You cannot own information, thus it cannot be stolen. You can only attempt to control access on an agreement basis. But that basis has nothing to do with legality. And shouldn't because that's retarded
That’s a nice-sounding platitude, but at a certain level it runs into the same issues Communism does: if someone doesn’t have a right to make a living off their work, they can’t or won’t spend time doing that work.
Wow what a fucking stupid response.
The only theory of Property that allows something like IP to exist is one based on labor value. It doesn't "reach the same problem as communism" intellectual property IS communist legal theory. "My effort and labor should be rewarded" fuck off.
Property isn't about getting people to work. So frankly I don't give a single fucking shit if people "cant make a living" off using men with guns to force you to pretend you don't know something.
For Property to exist it must have Scarcity and Exclusivity. Intellectual property has neither.
Intellectual Property is about the stupidest legal doctrine after central banking.
Let's say I spend a bunch of time writing anything. A story, a history, a song, a news article, a scientific text, whatever. Hours and hours of research writing and such. When I spend my time on this, I don't have the use of that time to do a different job, so when I finish my product, I put it behind some sort of paywall because I need to make money somehow.
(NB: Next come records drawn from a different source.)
{"compound": "HfSnS4", "space_group": "C2/m", "system": "sheet, 1 layer", "method": "DFT (LDA)", "remark": "doubtful: it includes the strain energy of another functional's geometry", "formation energy [eV/atom]": -1.00}
{"compound": "Mo3ReS8", "space_group": "Cm", "system": "sheet, 1 layer", "method": "PBE+D3(BJ)", "mean distance to the nearest neighbour [Å]": 2.393, "height between the outermost atoms [Å]": 3.296, "lattice constant a [Å]": 6.254, "lattice constant b [Å]": 10.94}
{"compound": "InGa5P2As4", "space_group": "P3m1", "method": "DFT-PBEsol", "calculated gap between filled and empty levels [eV]": 0.069}
{"compound": "D0a Ni3Nb(100) surface", "system": "4.3 Å thin film", "method": "DFT-PBE", "mean distance to the nearest neighbour [Å]": 2.453, "distance between the film's outermost nuclei [Å]": 2.147, "shortest distance between two atoms [Å]": 2.446}
{"compound": "Fe2CoNi", "space_group": "P4/mmm", "system": "(110) surface, 8.2 Å film", "method": "DFT (LDA)", "magnetic moment [μB/atom]": 1.99}
{"compound": "WHfO4", "space_group": "Cmmm", "system": "Cr substituting for W, 1 in 4", "method": "DFT-PBE", "net spin moment of the cell [μB]": 2.655, "largest spin moment on one atom [μB]": 2.912}
{"compound": "orthorhombic copper diselenide", "measured": "formation enthalpy = -43.1 kJ/mol (at 298 K, by calorimetry)", "method": "PET-OMat-S (machine-learned potential)", "formation energy [eV/atom]": -0.09}
{"compound": "SnTaSe4", "space_group": "P2/m", "method": "PBE+D3(BJ)", "lattice constant a [Å]": 5.909, "lattice constant b [Å]": 3.622, "lattice constant c [Å]": 6.772, "density [g/cm³]": 7.053, "mean distance to the nearest neighbour [Å]": 2.620, "β of the conventional cell [°]": 91.27}
{"compound": "anti-CdI2-type Ti2O", "space_group": "P-3m1", "system": "(10-11) surface, 11.4 Å film", "method": "DFT-PBE", "surface energy [J/m2]": 1.56}
{"compound": "HfTi2TaNb2N6", "space_group": "Pmm2", "method": "DFT (r2SCAN)", "density of states within about 0.4 eV of the Fermi level [states/eV per atom]": 0.377, "energy of mixing from HfTi2Nb3N6 and HfTi2Ta3N6 in the Pmm2 structure [meV/atom]": 5.532}
{"compound": "AgCu2Sn", "space_group": "Pmn21", "system": "(100) surface, 8.9 Å film", "method": "DFT (r2SCAN)", "remark": "doubtful: it includes the strain energy of another functional's geometry", "surface energy [J/m2]": 0.80}
{"compound": "ZnMg3O4", "space_group": "P3m1", "system": "zinc-site gold, 1 out of 4", "method": "HSEsol", "calculated widest gap near the Fermi level [eV]": 1.692, "calculated gap between filled and empty levels [eV]": 0.000, "net spin moment of the cell [μB]": 1, "largest spin moment on one atom [μB]": 0.339}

Now, I'm not saying "I did a thing for hours, people owe me money." If what I made is crap, it doesn't matter how long I spent doing it, no one will want to buy it. But, if some moron says "hey, this is great, everyone should have it for free!" and then circumvents my paywall, and I can't make any money off of it... it doesn't matter how nice and high-minded you tell yourself you're being, the bottom line is that I no longer have the ability to trade my time for something other than working a job that isn't creating that thing, so I'm not going to keep making it. Because it's true that no one is obligated to think my labor is worth paying for, but it is also true that I am not obligated to perform labor no one pays for—and that, in many cases, even if I want to, I cannot afford to.
You are conflating two different things in a way that doesn't work. All I'm saying is that if no one pays for everything you're writing off as some ephemeral bullshit, people will stop making that stuff.
I love that your counterargument to "I don't fucking care if you can't make a living as an author" is to explain why you can't make a living as an author, and to fail at it anyway.
So I'll repeat.
I don't fucking care. Laws written "so that creative people can get paid for writing books" aren't legitimate legal theory.
I love this part: "but it is also true that I am not obligated to perform labor no one pays for—and that, in many cases, even if I want to, I cannot afford to." So fucking don't you retard.
Wonder how this'll effect Steam's recent announcement over transferring ownership of accounts. ToS already means fuck all legally speaking but it'll be funny if services like them have to go to court to try and defend them for the judge to go 'nah, customer keeps his stuff'
I foresee an increase in the cost of all Canadian digital subscriptions.
Can it now be taken from her, and shared?
I wonder if streaming sites will simply refuse to serve Canadian IP addresses and take Canadian currency until the Government changes the law? I can't see them rolling over and allowing this to go unchallenged.